Real Estate Investment Basics
Real estate investing is a popular way to earn a side income for some people and is a full-time gig for others. Before you consider going into real estate investing, you should understand that it takes time and financial resources just like any other type of business. That said, the initial output of cash might not be as high as you would expect. We outline some of the most common ways people finance their real estate investing ventures below.
Options for Financing a Real Estate Investment
People buying their own home typically don’t have enough cash on hand to pay in full when the ownership transfers to them. The same is often true of real estate investors. After you locate one or more properties you want to invest in, you may need to secure financing through a traditional mortgage loan. This could be an especially good option with interest rates so low right now since it allows you to maintain your cash flow. You should expect to put down at least 20 percent on each property you buy and then finance the rest with a conventional mortgage.

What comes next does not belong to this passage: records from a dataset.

Formula	Space group	Functional	Result
BiCuS$_{2}$	Pm	r2SCAN shifted to the HSE06 gap	refractive index n (λ → ∞) 3.34; high-frequency dielectric constant 11.1; refractive index at a wavelength of 589 nm 4.30; optical anisotropy Δn in the long-wavelength limit 0.440; optical birefringence at 589 nm 0.586; lowest photon energy with direct absorption coefficient α$_{dir}$ ≥ 1 μm⁻¹ 1.46 eV
SmTbS$_{3}$	Pnma	r2SCAN shifted to the HSE06 gap	refractive index n (λ → ∞) 2.65; high-frequency dielectric constant 7.00; refractive index at a wavelength of 589 nm 2.87; optical anisotropy Δn in the long-wavelength limit 0.034; optical birefringence at 589 nm 0.031; lowest photon energy with direct absorption coefficient α$_{dir}$ ≥ 1 μm⁻¹ 2.04 eV
C$_{16}$H$_{11}$Cl$_{2}$NO$_{4}$	P-1	r2SCAN+rVV10 shifted to the HSE06 gap	refractive index n (λ → ∞) 1.83; high-frequency dielectric constant 3.35; refractive index at a wavelength of 589 nm 1.90; optical anisotropy Δn in the long-wavelength limit 0.300; optical birefringence at 589 nm 0.363; ν$_{d}$ 15
Ba$_{3}$CeHf$_{2}$O$_{9}$	P-3m1	r2SCAN shifted to the HSE06 gap	refractive index n (λ → ∞) 2.00; high-frequency dielectric constant 4.00; refractive index at a wavelength of 589 nm 2.04; optical anisotropy Δn in the long-wavelength limit 0.003; optical birefringence at 589 nm 0.003; ν$_{d}$ 36
Cs2TiH4F10	P21/c	r2SCAN shifted to the HSE06 gap	refractive index n (λ → ∞) 1.45; high-frequency dielectric constant 2.11; refractive index at a wavelength of 589 nm 1.46; optical anisotropy Δn in the long-wavelength limit 0.044; optical birefringence at 589 nm 0.045; ν$_{d}$ 68
C$_{12}$H$_{8}$Cl$_{2}$CoN$_{4}$	Fdd2	r2SCAN+rVV10 shifted to the HSE06 gap	refractive index n (λ → ∞) 1.78; high-frequency dielectric constant 3.17; refractive index at a wavelength of 589 nm 1.82; optical anisotropy Δn in the long-wavelength limit 0.312; optical birefringence at 589 nm 0.342; ν$_{d}$ 26
LiAg$_{3}$O$_{2}$	Ibam	r2SCAN shifted to the HSE06 gap	refractive index n (λ → ∞) 2.51; high-frequency dielectric constant 6.29; refractive index at a wavelength of 589 nm 2.74; optical anisotropy Δn in the long-wavelength limit 0.061; optical birefringence at 589 nm 0.101; lowest photon energy with direct absorption coefficient α$_{dir}$ ≥ 1 μm⁻¹ 2.41 eV
Mn$_{5}$Nb(PO$_{4}$)$_{6}$	P1	r2SCAN+U shifted to the HSE06 gap	refractive index n (λ → ∞) 1.80; high-frequency dielectric constant 3.23; refractive index at a wavelength of 589 nm 1.85; optical anisotropy Δn in the long-wavelength limit 0.087; optical birefringence at 589 nm 0.102; ν$_{d}$ 14
Ba(OH)Br (barium hydroxide bromide)	Pnma	r2SCAN shifted to the HSE06 gap	refractive index n (λ → ∞) 1.75; high-frequency dielectric constant 3.07; refractive index at a wavelength of 589 nm 1.78; optical anisotropy Δn in the long-wavelength limit 0.039; optical birefringence at 589 nm 0.043; ν$_{d}$ 40
Li$_{2}$TeCl$_{6}$	P-31m	r2SCAN+rVV10 shifted to the HSE06 gap	refractive index n (λ → ∞) 2.12; high-frequency dielectric constant 4.49; refractive index at a wavelength of 589 nm 2.24; optical anisotropy Δn in the long-wavelength limit 0.064; optical birefringence at 589 nm 0.066; ν$_{d}$ 11
C$_{22}$H$_{12}$N$_{2}$O$_{2}$S	P-1	r2SCAN+rVV10 shifted to the HSE06 gap	refractive index n (λ → ∞) 2.16; high-frequency dielectric constant 4.65; refractive index at a wavelength of 589 nm 2.93; optical anisotropy Δn in the long-wavelength limit 0.777; optical birefringence at 589 nm 1.834; lowest photon energy with direct absorption coefficient α$_{dir}$ ≥ 1 μm⁻¹ 1.60 eV
SrPbSiS$_{4}$	P2$_{1}$/m	r2SCAN+rVV10 shifted to the HSE06 gap	refractive index n (λ → ∞) 2.45; high-frequency dielectric constant 6.00; refractive index at a wavelength of 589 nm 2.59; optical anisotropy Δn in the long-wavelength limit 0.097; optical birefringence at 589 nm 0.120; ν$_{d}$ 13
K$_{2}$MgHfSe$_{4}$	P2/m	r2SCAN+rVV10 shifted to the HSE06 gap	refractive index n (λ → ∞) 2.43; high-frequency dielectric constant 5.93; refractive index at a wavelength of 589 nm 2.54; optical anisotropy Δn in the long-wavelength limit 0.221; optical birefringence at 589 nm 0.276; lowest photon energy with direct absorption coefficient α$_{dir}$ ≥ 1 μm⁻¹ 1.83 eV
Cs$_{2}$TiOF$_{4}$	Cmcm	r2SCAN shifted to the HSE06 gap	refractive index n (λ → ∞) 1.55; high-frequency dielectric constant 2.41; refractive index at a wavelength of 589 nm 1.57; optical anisotropy Δn in the long-wavelength limit 0.093; optical birefringence at 589 nm 0.100; ν$_{d}$ 60
Ba2AuN	R-3m	r2SCAN+rVV10 shifted to the HSE06 gap	refractive index n (λ → ∞) 3.24; high-frequency dielectric constant 10.5; refractive index at a wavelength of 589 nm 3.89; optical anisotropy Δn in the long-wavelength limit 0.023; optical birefringence at 589 nm 0.597; lowest photon energy with direct absorption coefficient α$_{dir}$ ≥ 1 μm⁻¹ 1.12 eV
RbNa$_{2}$NpO$_{5}$	Immm	r2SCAN shifted to the HSE06 gap+SOC	refractive index n (λ → ∞) 1.87; high-frequency dielectric constant 3.49; refractive index at a wavelength of 589 nm 1.93; optical anisotropy Δn in the long-wavelength limit 0.044; optical birefringence at 589 nm 0.023; ν$_{d}$ 16
Sr(HSeO$_{3}$)$_{2}$ (strontium hydrogen selenite)	P-1	r2SCAN+rVV10 shifted to the HSE06 gap	refractive index n (λ → ∞) 1.76; high-frequency dielectric constant 3.11; refractive index at a wavelength of 589 nm 1.79; optical anisotropy Δn in the long-wavelength limit 0.140; optical birefringence at 589 nm 0.149; ν$_{d}$ 41
TlNbOI$_{4}$	C2	r2SCAN+rVV10 shifted to the HSE06 gap	refractive index n (λ → ∞) 2.79; high-frequency dielectric constant 7.81; refractive index at a wavelength of 589 nm 2.64; optical anisotropy Δn in the long-wavelength limit 0.578; optical birefringence at 589 nm 0.414; lowest photon energy with direct absorption coefficient α$_{dir}$ ≥ 1 μm⁻¹ 1.28 eV
RbHgFe$_{2}$Br$_{8}$	P-1	r2SCAN+U+rVV10 shifted to the HSE06 gap	refractive index n (λ → ∞) 1.97; high-frequency dielectric constant 3.87; refractive index at a wavelength of 589 nm 2.07; optical anisotropy Δn in the long-wavelength limit 0.033; optical birefringence at 589 nm 0.127; lowest photon energy with direct absorption coefficient α$_{dir}$ ≥ 1 μm⁻¹ 1.92 eV
LiAg$_{2}$Cl$_{4}$	Imma	r2SCAN shifted to the HSE06 gap	refractive index n (λ → ∞) 2.82; high-frequency dielectric constant 7.93; refractive index at a wavelength of 589 nm 1.15; optical anisotropy Δn in the long-wavelength limit 0.381; optical birefringence at 589 nm 0.867; lowest photon energy with direct absorption coefficient α$_{dir}$ ≥ 1 μm⁻¹ 0.96 eV
MnGa$_{2}$Br$_{6}$Cl$_{2}$	C2/m	r2SCAN+U+rVV10 shifted to the HSE06 gap	refractive index n (λ → ∞) 1.85; high-frequency dielectric constant 3.41; refractive index at a wavelength of 589 nm 1.89; optical anisotropy Δn in the long-wavelength limit 0.064; optical birefringence at 589 nm 0.070; ν$_{d}$ 29
Cs$_{2}$ReBrCl$_{5}$	I4mm	r2SCAN+rVV10 shifted to the HSE06 gap	refractive index n (λ → ∞) 1.86; high-frequency dielectric constant 3.46; refractive index at a wavelength of 589 nm 1.91; optical anisotropy Δn in the long-wavelength limit 0.036; optical birefringence at 589 nm 0.048; ν$_{d}$ 20
LiCoFeO$_{4}$	Imma	r2SCAN+U shifted to the HSE06 gap	refractive index n (λ → ∞) 2.39; high-frequency dielectric constant 5.70; refractive index at a wavelength of 589 nm 2.53; optical anisotropy Δn in the long-wavelength limit 0.127; optical birefringence at 589 nm 0.169; ν$_{d}$ 11
Mg3BiSb	P21/m	r2SCAN+rVV10 shifted to the HSE06 gap	refractive index n (λ → ∞) 3.22; high-frequency dielectric constant 10.3; refractive index at a wavelength of 589 nm 4.04; optical anisotropy Δn in the long-wavelength limit 0.090; optical birefringence at 589 nm 0.329; lowest photon energy with direct absorption coefficient α$_{dir}$ ≥ 1 μm⁻¹ 1.43 eV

Owner financing can be an attractive option if you don’t want to deal with applying for a loan and you find a seller willing to accept the arrangement. However, the seller should own the home free and clear without a mortgage or any liens against the property. You would make monthly payments to the seller directly. Keep in mind, though, that you do not technically own the house you’re using for real estate investing purposes until you have paid the seller in full.
If you currently own your own home, you might consider taking advantage of a home equity line of credit. This loan uses the equity percentage of your home as a basis for the amount you qualify to receive. Of course, you will need to have good credit and meet all other bank requirements as well.